Whilst it's true that Labour leads in the national polls, it is only by a few percentage points; Labour during the mid-nineties and Conservatives a year before the 2010 election enjoyed leads of 15-20%. Why is this important? Because the governing party always tends to gain support as elections approach once protest votes are stripped out and choices are presented by the parties with more vigour and clarity. Labour's current lead offers nothing like a reliable cushion of support for the time remaining. Worse still, only a few days after the above report, one can never imagine Alastair Campbell allowing Blair to risk eating that awkward bacon sandwich in the full glare of the media or participating in a Sun stunt, urging the nation to support our hapless football team. Harriet Harmon, presumably trying to help, said Ed was right to join in the photo-op and then right to apologise for doing so.
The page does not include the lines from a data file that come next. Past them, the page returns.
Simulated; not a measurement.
{"formula": "La2TiPd3Sb4", "space_group": "P-4m2", "property": "orbital make-up of the electronic states", "method": {"name": "r²SCAN, with Löwdin's projections of the states", "program": "our DFT code", "known_error": "In our tests on 61 crystals, our DFT code and VASP agreed within 0.05 eV on a centre and 1 point on a share nine times in ten, but another choice of orbitals often changes a share by 10 to 60% of itself, and typically moves a centre by 0.1 eV, or by 0.3 for an early metal's d and 0.7 for a metal's p."}, "notes": ["Our DFT code projects the states on free atoms' orbitals, made orthogonal by Löwdin's method, and our own script averages over energy, so counts and shares are approximate.", "A shell's centre is the mean energy of the middle 80% of its filled states, over all its element's atoms, and its marks are the means around their 10% and 90% points. Its count includes its share of the bonds, so a formally empty shell has one too.", "Energies are from the Fermi level, and states are counted down to −12 eV, or −17 for La 5d, Ti 3d, Sb 5s and Sb 5p. A shell may have gaps between its marks, so its centre is a mean and needn't be a level. Weight in a distant band can pull a mark far out, and the centre too.", "Densities of states are of both spins, and are converged to about 5%, except beside narrow peaks and in dips. Those at the Fermi level are averaged over about 0.1 eV, so beside a steep edge they take in its tail.", "The rest of the states lies in shells that aren't named, such as most elements' outer s, or in no orbital, as between the atoms. Most metals' empty p shells aren't projected on, so their neighbours' counts and shares take in part of that weight.", "The d shell of La is wide enough to take in part of the neighbours' states, so its weight in the filled states and at the Fermi level can be too high.", "The f shell of La is empty in the free atom, so its count is mixed in from other states, and its weight in the filled states and at the Fermi level depends much on the projection.", "These states are calculated without spin–orbit coupling, which would split Sb 5p.", "The remaining notes are on the crystal's structure and ground state.", "r²SCAN can give a metal moments that are too large, or that the real one lacks, and can choose the wrong order."], "values": {"filled_shells": {"La 5d": {"electrons_per_atom": 2.1, "centre_eV": -2.59, "lower_mark_eV": null, "upper_mark_eV": -0.4}, "La 4f": {"electrons_per_atom": 0.2, "centre_eV": -1.78, "lower_mark_eV": -4.8, "upper_mark_eV": -0.2}, "Ti 3d": {"electrons_per_atom": 2.9, "centre_eV": -1.51, "lower_mark_eV": -4.4, "upper_mark_eV": -0.2}, "Pd 4d": {"electrons_per_atom": 9.4, "centre_eV": -3.58, "lower_mark_eV": -5.1, "upper_mark_eV": -1.9}, "Sb 5s": {"electrons_per_atom": 1.6, "centre_eV": -10.03, "lower_mark_eV": -11.6, "upper_mark_eV": -4.6}, "Sb 5p": {"electrons_per_atom": 3.5, "centre_eV": -3.64, "lower_mark_eV": -5.9, "upper_mark_eV": -1.2}}, "states_at_the_fermi_level_per_eV_per_atom": 0.38, "mean_states_per_eV_per_atom_in_ranges_from_the_fermi_level": {"−1.5 to 0 eV": 0.48, "−0.3 to 0 eV": 0.43, "0 to 0.3 eV": 0.5, "0 to 1.5 eV": 0.9}, "shares_at_the_fermi_level_percent": {"La 5d": 29, "Ti 3d": 23, "Sb 5p": 20, "Pd 4d": 13, "La 4f": 5, "Sb 5s": 4, "the rest": 6}, "states_at_the_fermi_level_per_eV_per_atom_of_its_element": {"La 5d": 0.55, "La 4f": 0.087, "Ti 3d": 0.86, "Pd 4d": 0.16, "Sb 5s": 0.036, "Sb 5p": 0.19}}, "structure": {"cell": {"a": 4.553, "c": 11.292}, "sites": [["La", "2g", 0, 0.5, 0.2548], ["Ti", "1a", 0, 0, 0], ["Pd", "1b", 0.5, 0.5, 0], ["Pd", "2g", 0, 0.5, 0.6297], ["Sb", "1c", 0.5, 0.5, 0.5], ["Sb", "1d", 0, 0, 0.5], ["Sb", "2g", 0, 0.5, 0.8622]], "relaxed_in": "r²SCAN", "starting_structure": "a calculated one from the Alexandria database"}, "ground_state": {"method": "r²SCAN", "program": "our DFT code", "energy_above_hull_meV_per_atom": 99, "magnetic_order": "ferromagnetic"}, "notes_on_the_results": {"notes": ["Part of La 5d lies far down, among the s bands, which pull its lower mark down to −7.5 eV, so that isn't given as a value.", "Within 1.5 eV of the Fermi level the density of states, per eV and atom and averaged over about 0.1 eV, is highest (4.19) at the upper end of that range. Within 1.5 eV of the Fermi level it is lowest (0.38) at the Fermi level."]}, "run_times": {"this_property": ["Our DFT code, r²SCAN single point with density of states (10 atoms, 256 k-points, 1,350-point k-mesh for the density of states, spin-polarised): 2.2 min on 16 vCPUs (Intel Xeon)."]}}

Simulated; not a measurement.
{"formula": "HfO2", "space_group": "Pbcn", "property": "dielectric response", "method": {"name": "r²SCAN perturbation theory, at 0 K", "program": "dft", "known_error": "In our tests against measurements, in r²SCAN, electronic permittivities under 5, in transition metals' compounds, were typically 10% off (4 crystals), and static ones from 20 to 40 were 16% off (20, mostly measured at room temperature)."}, "notes": ["The indices and the reflectance, at normal incidence, hold well below the gap and above the vibrations, and the polarisability is by Clausius and Mossotti's relation. A single permittivity is a mean over directions, and the single index and the reflectance follow from the mean electronic permittivity. The principal indices are listed lowest first, and the birefringence is their spread.", "Tensors have x along a and y in the plane of a and b, and a Born tensor is that of the atom at its site's listed position, with a row for each direction of the field.", "The listed frequencies are harmonic, at Γ and transverse, with each degenerate set given once. Stability away from Γ wasn't calculated.", "The values leave out spin–orbit coupling.", "The remaining notes are on the crystal's structure and ground state.", "The gap in r²SCAN is typically 20 to 30% too narrow, by our tests."], "values": {"static_permittivity": 21.6, "electronic_permittivity": 4.38, "ionic_permittivity": 17.2, "refractive_index": 2.09, "principal_refractive_indices": [2.055, 2.099, 2.127], "birefringence": 0.072, "reflectance_below_the_gap": 0.125, "electronic_polarisability_Å3_per_formula_unit": 4.65, "static_permittivity_tensor": [[21.4, 0, 0], [0, 18.8, 0], [0, 0, 24.5]], "electronic_permittivity_tensor": [[4.4, 0, 0], [0, 4.22, 0], [0, 0, 4.52]], "born_charges_e": [{"site": "Hf", "mean": 5.39, "tensor": [[5.41, 0, -0.31], [0, 5.12, 0], [-0.18, 0, 5.65]]}, {"site": "O", "mean": -2.7, "tensor": [[-2.7, -0.98, -0.85], [-1.0, -2.56, 0], [-0.84, 0.16, -2.82]]}], "infrared_active_frequencies_cm-1": [152, 158, 199, 251, 267, 339, 416, 442, 483, 530, 692], "permittivity_that_each_adds": [0.0, 1.45, 3.53, 2.61, 3.54, 2.22, 1.31, 1.66, 0.47, 0.39, 0.02], "other_optical_frequencies_cm-1": [105, 106, 128, 157, 164, 179, 214, 265, 286, 310, 335, 380, 435, 437, 458, 509, 545, 583, 608, 632, 657, 787], "highest_polar_longitudinal_frequency_cm-1": 753}, "measured": ["Measured on HfO2 (phase not stated): electronic permittivity 4 (refractive index squared).", "Measured on HfO2 (monoclinic, P21/c): highest zone-centre phonon 774 cm⁻¹ (highest Raman-active mode, Raman spectroscopy).", "Measured on HfO2 (P21/c): highest zone-centre phonon 773 cm⁻¹ (Raman scattering).", "Measured on HfO2 (phase not stated): refractive index 1.95 (infrared).", "Measured on HfO2 (phase not stated): refractive index 2.122 (at 589 nm).", "Measured on HfO2 (phase not stated): static permittivity 25 (gate dielectric).", "Measured on HfO2 (phase not stated): static permittivity 25 (298 K).", "Measured on HfO2 (phase not stated): static permittivity 21 (approximate value)."], "structure": {"cell": {"a": 4.904, "b": 5.741, "c": 5.223}, "sites": [["Hf", "4c", 0, 0.1779, 0.25], ["O", "8d", 0.2253, 0.1072, 0.5778]], "relaxed_in": "r²SCAN", "starting_structure": "a calculated one from the Alexandria database"}, "ground_state": {"method": "r²SCAN", "program": "dft", "energy_above_hull_meV_per_atom": 27, "magnetic_order": "none"}, "notes_on_the_results": {"notes": ["Of the 17.2 that the ions add to the mean permittivity, 3.54 comes from the vibration at 267 cm⁻¹ (kinetic energy 88% O and 12% Hf), 3.53 from that at 199 cm⁻¹ (90% O and 10% Hf) and 2.61 from that at 251 cm⁻¹ (59% Hf and 41% O). The lowest vibration that adds 0.1 or more is at 158 cm⁻¹ (69% O and 31% Hf), and adds 1.45. The polar vibrations' mean frequency, weighted by what each adds and taken over inverse squares, is 249 cm⁻¹.", "The lowest optical vibration's kinetic energy is 94% Hf, and the highest one's 99% O.", "The structure's symmetry forbids piezoelectricity.", "The remaining notes are on the crystal's structure and ground state.", "The crystal lies 27 meV per atom above another structure of this formula, a measured one (COD 1528988) in space group P2_1/c."]}, "run_times": {"this_property": ["r²SCAN DFPT Γ-point phonons, permittivity and Born charges with their ground state (12 atoms, 72 k-points, further k-points of its own for the field's response): 20 s on 16 vCPUs (Intel Xeon)."]}}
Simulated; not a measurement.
{"formula": "Rb2PaPu2Se6", "space_group": "C2/m", "property": "refractive index and optical absorption", "method": {"name": "r²SCAN+rVV10 by independent particles, moved to HSE06's gap, without excitons, local fields, phonons or spin–orbit coupling", "program": "dft", "known_error": "We have no test on magnets, and in our tests on 54 other crystals with direct gaps over 1.2 eV, it missed the refractive index measured below the gap by 3% on average."}, "notes": ["Spin–orbit coupling, which is left out, splits a partly filled f shell, and may change the gap and this spectrum markedly.", "The onsets share the error of HSE06's gap. We have no test on such magnets, and in our tests on four magnetic dioxides of actinides HSE06 missed the measured gap by 0.3 eV on average.", "The remaining notes are on the crystal's structure and ground state.", "Few compounds of Pa have been made, so a missing competing phase is likelier than usual.", "A partly filled 5f shell has several states in r²SCAN, and a calculation can end in one that is up to 0.1 eV per atom above the lowest, with another gap and another ranking of the magnetic orders.", "The ground state's moments on protactinium and plutonium are the spins alone, without the orbital moments that spin–orbit coupling brings. The real moments on protactinium and plutonium, and their order, may be quite different, or they may vanish.", "r²SCAN puts the filled 5f levels of protactinium and plutonium too high and the empty ones too low, so the real gap may be much wider than r²SCAN's.", "r²SCAN+rVV10 can choose the wrong magnetic order, or give one to a crystal that really has none."], "caution": "Some of these results are doubtful; see the notes after them.", "values": {"refractive_index_at_long_wavelengths": 2.16, "electronic_permittivity": 4.67, "refractive_index_at_589_nm": 2.36, "refractive_index_at_589_nm_by_polarisation": {"nearly perpendicular to the ab plane": 2.06, "along b": 2.36, "at 3° from a": 2.62}, "birefringence_at_long_wavelengths": 0.255, "birefringence_at_589_nm": 0.557, "abbe_number": null, "onset_of_direct_absorption_at_1_per_μm_eV": 2.23, "onset_above_band_gap_eV": 0.02, "onset_of_direct_absorption_at_10_per_μm_eV": 2.24, "direct_absorption_at_589_nm_per_μm": 0, "efficiency_of_an_ideal_solar_cell_0.5_μm_thick_by_direct_absorption_percent": 11.0}, "structure": {"cell": {"a": 7.408, "b": 12.714, "c": 8.37, "beta": 107.3}, "sites": [["Rb", "4g", 0, 0.1688, 0], ["Pa", "2c", 0, 0, 0.5], ["Pu", "4h", 0, 0.334, 0.5], ["Se", "4i", 0.2592, 0, 0.3045], ["Se", "8j", 0.2292, 0.1637, 0.6957]], "relaxed_in": "r²SCAN+rVV10", "starting_structure": "a calculated one from the Alexandria database"}, "ground_state": {"method": "r²SCAN+rVV10", "program": "dft", "energy_above_hull_meV_per_atom": 14, "magnetic_order": "antiferromagnetic"}, "notes_on_the_results": {"notes": ["Every transition is moved up by 2.02 eV, which makes the least direct gap 2.23 eV, as in HSE06. That is also its band gap, to within 0.02 eV.", "The transition across r²SCAN+rVV10's least direct gap is forbidden or nearly so: its Kane energy 2|p|²/m is under 0.01 eV. No transition at that point up to 3.0 eV higher has a mean Kane energy of 1 eV. But absorption is strong just above that gap, so the transition across the least direct gap doesn't describe the edge.", "Some polarisation reaches 1 per μm at 2.23 eV, but from 2.59 to 2.94 eV none does, and only at 3.16 eV do they all. The first polarisation lies at 4° from a and the last at 32° from c, 72° apart. In between, the strongest absorption falls back to 0.00 per μm, at 2.74 eV.", "Up to 9 eV, the mean ε₂, smoothed by 0.1 eV, has peaks of 0.69 at 3.2 eV, 3.7 at 4.6 eV, 5.3 at 6.2 eV and 5.1 at 6.9 eV.", "The mean index doesn't rise from 656 nm to 486, where it is 2.27 and 2.18, so it has no Abbe number.", "Sunlight (AM1.5G) offers 10.3 mA/cm² above the band gap of 2.22 eV, of which a film 500 nm thick on a mirror, with no reflection at its front, absorbs 6.3. With only the radiative loss of a perfect absorber with that gap, a film's efficiency would be 11.0%. That is as uncertain as the absorption near the edge.", "The shift exceeds the gap that it corrects, so the strength of the absorption near the edge is uncertain. Where that absorption is strong, the index is uncertain too, even at long wavelengths. In a magnet one shift for all transitions is crude, and those within an ion's own shell, which colour many such crystals, are missing. With Pa and Pu, spin–orbit coupling could lower the edge by anything from almost nothing to about 1.2 eV, and no value from this spectrum is corrected for that. If p, d or f levels of Pa and Pu form a band edge, spin–orbit coupling mixes them, which can brighten a weak or forbidden transition, though not one that parity forbids, and can shrink the spread between polarisations. r²SCAN+rVV10 misplaces the f levels of Pa and Pu, so the transitions from or to them are unreliable.", "A weaker band lies below the main absorption, and the onset at 1 per μm may be either's.", "The remaining notes are on the crystal's structure and ground state.", "The ground state's band edges weren't searched for again with spin–orbit coupling, so its gap with that may be too wide."]}, "run_times": {"this_property": ["HSE06 single point with band energies, 2 runs (22 atoms, 12 k-points, bands at 7 k-points, spin-polarised): 25 to 35 min each on 32 vCPUs (Intel Xeon).", "PBEsol+U single point, 2 runs (22 atoms, 4 k-points, spin-polarised): 28 s to 4.7 min each on 4 vCPUs (Intel Xeon).", "PBEsol+U search for the lowest filling of the orbitals (22 atoms, 4 k-points, spin-polarised, light settings): 7.1 min on 4 vCPUs (Intel Xeon).", "r²SCAN+rVV10 single point with independent-particle optics, 2 runs (22 atoms, 60 k-points, spin-polarised): 3.5 min (1 k-point for the optics, 102 empty bands) and 99 min (201 empty bands, k·p interpolation between the k-points) on 16 vCPUs (Intel Xeon).", "Together these used 60 vCPU-hours."]}}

Damian McBride, Brown's disgraced former spin doctor, blogged that while Ed's media advisers might be well read and OK to meet your Mum,
'...what they are not is fighters. They will never give their press team and foot-soldiers the ammunition required to win the next 40 weeks in the media and on the doorstep, not just because they lack an understanding of what might do the trick, but also an appreciation of why doing so matters. Just like David Cameron, Ed Miliband has been guilty of recruiting his innermost circle of advisers entirely in his own image.'
The Sunday Times, 22nd June, ran a full page poll-based story on 'Miliband Isn't Working', which should ring alarm bells throughout the party: 66% of voters think he is not 'doing well as leader', with only 23% saying he is; 51% think he is 'weak; 60% 'not up to the job'; 58% that it's unclear what he stands for and 56% that he is not 'in touch with ordinary people'. Even worse, more Labour voters see him as weak rather than strong and a third that he is 'not up to the job'. Neil Kinnock, defending Ed, sees a repeat of the kind of stitch up from which he suffered in the run up to the 1992 election. Chuka Umunna, Rachel Reeves and other loyalists have also dismissed these 'attacks' as inaccurate and unfair.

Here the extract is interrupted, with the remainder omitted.